Institutions are embodied culture--people design them and they reflect and effect world views. It can be easier to legally change an institution than the culture that created it, although according to Doug North, existing institutions shape future possibilities, as people cannot see anything outside this "box. Legal reformers argue that the only way to bring about a shift in values and mentalities is often to "force" the issue through new formal sanctions (laws). In the case of Turkey, their government and taxation system, in the 16th century, at least (I don't know about later) was based on corruption. It was necessary for its survival. Whether or not that is the reason for Greece's current problems (corruption abounds, after all, in non-Turkish former colonies, as well) perhaps matters less than restructuring what is woefully wrong.
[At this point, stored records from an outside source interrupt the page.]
First-principles data

Compound & Space group & Method & Result \\
\hline
NbVCl6 & Fm-3m & PBEsol & formation energy -1.14 eV atom⁻¹ \\
orthorhombic ordered Ge1.5Si1.5C2 & #44 & PBEsol & reflectance R at λ = 589 nm 18.95 %; n at 589 nm 2.405; k (589 nm) 0.524; n at 193 nm 2.384; k (193 nm) 2.793 \\
tetragonal CaAl2Te4 & #97 & PET-OMat-S (machine-learned potential) & formation energy -0.77 eV atom⁻¹ \\
monoclinic MnCo4Ni & #10 & PBEsol & magnetic moment per atom 1.50 μB per atom \\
{"compound": "Cl/Si(100)-(2×1) (two Cl per dimer, one on each atom)", "system": "one impact of a neutral 25 eV Ar atom, incident along the normal, on a line that passes 1.91 Å from Si 1.2 Å below the top and 0.14 Å from Si 2.5 Å below the top, slab at 0 K, depths below the host's highest atom, negative above it", "method": "r2SCAN molecular dynamics", "remark": "the slab is thin for this impact; one trajectory, not a mean", "instantaneous penetration depth of the projectile at 557.2 fs [Å]": 3.27}
{"compound": "pristine Pt(111)", "system": "one impact of a neutral 6.8 eV Xe atom, incident at 30° from the normal, on a line that passes 0.92 Å from Pt at the top and 1.86 Å from Pt at the top, slab at 0 K, depths below the host's highest atom, negative above it", "method": "r2SCAN molecular dynamics", "remark": "one trajectory, not a mean", "instantaneous penetration depth of the projectile at 119.8 fs [Å]": -1.64, "instantaneous penetration depth of the projectile at 161.8 fs [Å]": -2.00, "instantaneous penetration depth of the projectile at 197.8 fs [Å]": -2.54, "instantaneous penetration depth of the projectile at 233.8 fs [Å]": -3.11, "instantaneous penetration depth of the projectile at 269.8 fs [Å]": -3.69, "instantaneous penetration depth of the projectile at 305.8 fs [Å]": -4.25}
{"compound": "pristine Cu(111)", "system": "one impact of a neutral 5 eV H atom, incident along the normal, on a line that passes 0.71 Å from Cu at the top and 1.90 Å from Cu at the top, slab at 0 K, depths below the host's highest atom, negative above it", "method": "r2SCAN molecular dynamics", "remark": "one trajectory, not a mean; leaves out the loss to the electrons, which may be larger", "instantaneous penetration depth of the projectile at 0.3 fs [Å]": -2.76, "instantaneous penetration depth of the projectile at 2.2 fs [Å]": -2.13, "instantaneous penetration depth of the projectile at 4 fs [Å]": -1.49, "instantaneous penetration depth of the projectile at 5.8 fs [Å]": -0.87, "instantaneous penetration depth of the projectile at 6.7 fs [Å]": -0.63, "instantaneous penetration depth of the projectile at 8 fs [Å]": -0.46}
{"compound": "bare W(110)", "system": "one impact of a neutral 35 eV Ar atom, incident along the normal, on a line that passes 0.87 Å from W at the top and 0.84 Å from W 2.1 Å below the top, slab at 0 K, depths below the host's highest atom, negative above it", "method": "r2SCAN molecular dynamics", "remark": "one trajectory, not a mean", "instantaneous penetration depth of the projectile at 1 fs [Å]": -4.17, "instantaneous penetration depth of the projectile at 6 fs [Å]": -3.52, "instantaneous penetration depth of the projectile at 11 fs [Å]": -2.87, "instantaneous penetration depth of the projectile at 16 fs [Å]": -2.22, "instantaneous penetration depth of the projectile at 21.3 fs [Å]": -1.58, "instantaneous penetration depth of the projectile at 26.4 fs [Å]": -1.12}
Simulation summary

At the revPBE level, SrAg2Sn2 (I4/mmm) shows a mean atomic volume of 27.4 A^3/atom. When it is measured, the volume is 25.58 Å³/atom (diffraction).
With PET-OMAD-S (machine-learned potential), we obtain for trigonal BaZrPd₂Sb₂ (#164) (remark: without LO-TO splitting) an ω_max(Γ) of 180 cm^-1.
With DFT-PBEsol, we obtain for Y3Bi2S (P-3m1) (remark: without LO-TO splitting) an ω_max(Γ) of 246 cm^-1.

Calculated properties

When Se substituting for S in RbCrS2O8 (P-3) (1 in 6) is calculated with PBEsol, the net spin magnetisation per cell is 9 μ_B and the largest atomic spin magnetic moment is 2.479 μ_B.
When a neutral vacant aluminum site (Va_Al) (site 2 of 2) in trigonal GaAl₂N₃ (gallium aluminum nitride) (P31m) (36-atom supercell, elemental reference states) is calculated with SevenNet-l3i5 (machine-learned potential), the E_f is 9.41 eV.
We ran PET-MAD-S 1.6 (machine-learned potential) on rhombohedral Mg₄ZnHg₃F₈ (magnesium zinc mercury fluoride) (R3̄m) (remark: doubtful: the cell and its end members may not have kept one structure) and found that its alloy formation enthalpy from the R3̄m parent compounds MgHgF₂ and MgZnF₂ is 2.519 meV per atom.
We ran r2SCAN on Ca2Al3Si4 (P21) and found that its unit-cell parameter a is 5.755 Å, its unit-cell edge length b is 7.871 Å and its lattice parameter c is 7.948 Å.
When rhombohedral Ca₄Ag₂ZnGa intermetallic (R3̄m) is calculated with MACE-MPA-0 (machine-learned potential) (remark: without LO-TO splitting), the top zone-centre optical mode is 165 cm⁻¹.
When Ta8CaPd7 (Cm) (middle pair) is calculated with PET-OMat-S (machine-learned potential), the binding energy Eb of the defect pair (negative for attraction) is -0.146 eV.
We ran vdW-DF3-opt1 on triclinic Ba₈Sr₂Ca intermetallic (P1̄) and found that its mean density of states in a window of roughly ±0.4 eV centred on EF is 1.508 states/eV per atom.
When rubidium on the cesium site (Rb_Cs) in orthorhombic CsFeF₄ (cesium iron fluoride) (Pbcm) (site fraction 1/4) is calculated with r2SCAN (remark: not the ground state; doubtful: it includes the strain energy of another functional's geometry), the energy of substitution is 0.11 eV.
When a neutral vacant selenium site (Va_Se) (next to 3 Cd and 1 Mg) in tetragonal MgCd₆ZnSe₈ (magnesium cadmium zinc selenide) (I4̄m2) (supercell size: 32 atoms) is calculated with r2SCAN, the average outward breathing displacement of the defect's nearest neighbours is -0.290 Å and the displacement d_max of the most displaced host atom is 0.798 Å.
We ran vdW-DF-cx on a neutral vacant rhodium site (Va_Rh) in tetragonal Rh₂PdSn intermetallic (I4/mmm) (supercell size: 32 atoms) and found that its mean density of states in a window of roughly ±0.4 eV centred on EF is 1.067 states/eV per atom.
We ran PET-OMat-S (machine-learned potential) on tetragonal Ti₄VFe₅ intermetallic (P4/mmm) and found that its G_VRH is 85.13 GPa, its Hill-averaged Young's modulus is 221.4 GPa, its elastic constant C11 is 315.0 GPa, its elastic constant C12 is 124.4 GPa, its elastic constant C13 is 116.5 GPa and its elastic constant C33 is 317.7 GPa.
When the (101) surface of tetragonal Nb₄Ir₅Zn intermetallic (P4/mmm) (8.5 Å thick) is calculated with r2SCAN, the mean density of states in a window of roughly ±0.2 eV centred on EF is 0.856 states/eV per atom.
Task: estimate the r2SCAN meta-GGA result for ScLaO3 in C2/c.
Answer: direction-averaged hole mass mh (harmonic mean) 0.874 m_0, shear modulus (VRH average) 80.74 GPa, polycrystalline Young's modulus (Hill) 207.0 GPa, highest Gamma-point phonon wavenumber of the calculated cell 694.0 cm⁻¹, polycrystalline Poisson's ratio ν (Hill average) 0.282 and longitudinal wave speed cL in a polycrystal 6.781 km/s

Q: What does r2SCAN+D3(BJ)-ATM give for CaZrSiGeO7 in P1 (remark: doubtful)?
A: The direction-averaged hole mass mh (harmonic mean) is 3.173 m_0.

Task: estimate the DFT (PBEsol) result for GaPSSe3 in P1.
Answer: direction-averaged hole mass mh (harmonic mean) 0.592 m_0, shear modulus (VRH average) 14.75 GPa, polycrystalline Young's modulus (Hill) 36.19 GPa, polycrystalline Poisson's ratio ν (Hill average) 0.227 and longitudinal wave speed cL in a polycrystal 3.165 km/s

Q: What does r2SCAN meta-GGA give for RbLiCdO2 in C2/m (remark: doubtful)?
A: The direction-averaged hole mass mh (harmonic mean) is 2.098 m_0.

Q: What does AM05 give for MgTl2SiS4 in I-42m?
A: The direction-averaged hole mass mh (harmonic mean) is 0.667 m_0.

Q: What does r2SCAN meta-GGA give for SnNa2TeO6 in R-3?
A: The direction-averaged hole mass mh (harmonic mean) is 2.937 m_0.

Q: What does MVS give for InYK2O4 in P2/m (remark: doubtful)?
A: The direction-averaged hole mass mh (harmonic mean) is 1.353 m_0.

Task: estimate the r2SCAN meta-GGA result for Cd2RbCsAs2 in P4mm.
Answer: direction-averaged hole mass mh (harmonic mean) 0.446 m_0

Task: estimate the HSE06 hybrid DFT result for RbCsN3I in P4212 (remark: doubtful).
Answer: direction-averaged hole mass mh (harmonic mean) 1.468 m_0

Task: estimate the HSE06 hybrid DFT result for PbSnHgMgP4 in I-4.
Answer: direction-averaged hole mass mh (harmonic mean) 0.157 m_0 and energy of mixing ΔE_mix (reference states: MgHgSn2P4 and MgHgPb2P4, both in space group I-4) 0.339 meV per atom

Q: What does DFT (PBEsol) give for Zn2Rb2PAs in P-6m2?
A: The direction-averaged hole mass mh (harmonic mean) is 0.116 m_0, the shear modulus (VRH average) is 25.43 GPa, the polycrystalline Young's modulus (Hill) is 62.02 GPa, the elastic constant C11 is 103.7 GPa and the elastic constant C12 is 30.59 GPa.

Task: estimate the DFT (PBEsol) result for Al3In2As3P2 in R3m.
Answer: direction-averaged hole mass mh (harmonic mean) 0.204 m_0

Within r²SCAN, Ba3Cu2Ge4 in C2/m is found to have a 400–700 nm absorption cross section per volume of a sphere in water in the small-particle limit of 16 μm²/μm³ and a 700–1350 nm absorption cross section per volume of a sphere in water in the small-particle limit of 6.8 μm²/μm³. CaRhGe$_{2}$ in Cmcm, #63 was studied in r²SCAN, where its 400–700 nm absorption cross section per volume of a sphere in water in the small-particle limit equals 21 μm²/μm³ and its 700–1350 nm absorption cross section per volume of a sphere in water in the small-particle limit equals 7.5 μm²/μm³.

Calculated properties

Within rVV10, ordered TiSe₁.₂Te₀.₈ in P3̄m1, #164 (remark: without LO-TO splitting) is found to have a maximum zone-center phonon frequency (no LO-TO splitting) of 287 cm⁻¹.
Within PET-OMAD-S (machine-learned potential), Pd₆SbTe₂ in I4mm, #107 is found to have a volume per atom of 18.7 Å³ per atom.
Sn₅Se₇ in C2/m, #12 was studied in PBEsol, where its volume per atom equals 26.0 Å³ per atom.
Within MACE-MPA-0 (machine-learned potential), ScAsRu₂O₆ in C2/m, #12 (remark: without LO-TO splitting) is found to have a maximum zone-center phonon frequency (no LO-TO splitting) of 979 cm⁻¹.
Ba₂TiGeO₆ in P4/mmm, #123 was studied in rigid-ion Morse (force field), where its shear modulus (VRH average) equals 91.53 GPa, its isotropic Young's modulus in the Voigt–Reuss–Hill (VRH) scheme equals 233.8 GPa, its single-crystal elastic constant C11 equals 335.5 GPa, its single-crystal elastic constant C12 equals 46.31 GPa, its single-crystal elastic constant C13 equals 143.6 GPa and its single-crystal elastic constant C33 equals 235.2 GPa.
Within WC, ZnWO4 in P1 is found to have a calculated VBM–CBM gap of 1.59 eV.
V2CAs2 in R-3m (+1.5% biaxial strain in the (0001) plane, other dimensions held) was studied in rev-vdW-DF2, where its strain energy equals 5.915 meV/atom and its direction-averaged in-plane stress σip (positive for tension) equals 4.261 GPa.
ordered Hg₀.₃₇₅Zn₀.₆₂₅S₀.₇₅Te₀.₂₅ in P3m1, #156 was studied in MACE-MPA-0 (machine-learned potential), where its volume per atom equals 25.0 Å³ per atom.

I guess the main question is how deep does this reliance upon corruption and inefficiency run, in general, in Greek institutions? Here, the whys matter in the reform movement: so, who benefits and why are they on the take? For example, is the pay scale for some civil servants set at below market value? Or is the issue insufficient regulation in a developing economy with an inequitable income distribution? Ioanna K
Well, institutions are embodied culture--people construct them and they reflect prevailing mentalities and values, as well as effect them. So, I don't think that we disagree. If you want to argue that corruption is ingrained in the post-colonial Greek psyche, the institutional mechanisms that permit its expression still needs to be pinpointed. To put it another way, if Greek institutions were designed to be honest and efficient, culture aside, corruption couldn't dominate, as it does now. (In Turkey, bribery, for instance, was built right into the function of governments and the taxation system. Without it, the system couldn't function.) But beyond this question, how does Turkish influenced corruption differ, from say, that found in many African countries? Corruption isn't new, under the sun. Again, the Turkish legacy might have a peculiar twist but what is it, precisely? Ioanna

As an economic historian, I agree that institutions matter and their effects can stretch across the centuries. And it is an intriguing idea (new to me) that this problem of Greek corruption is the historical result of the corrupt Turkish regime. I'm just not clear on how bribes are institutionalized in Greece. This matters a lot in ending this situation. Can the solution be as simple as legislation? (Institutions rely upon both formal (e.g. laws) and informal mechanisms for their survival.) Bribes are likely illegal in Greece but can the punishment be increased and cash incentives provided for the reporting of any such extortion attempts? Ioanna

If there is one thing I have learned, it is that culture matters often more than laws and institutions. It is why Greece, Bulgaria, and Romania, with a common culture and legacy of Ottoman rule, have a similar scale of corruption. For centuries, either under the Turks or post-independence, these countries have viewed the state as a either a taker of your money, or as a means of support, rather than as provider of laws and infrastructure. This legacy remains, and the European Union is a rich source of honey for buzzing Balkan bees.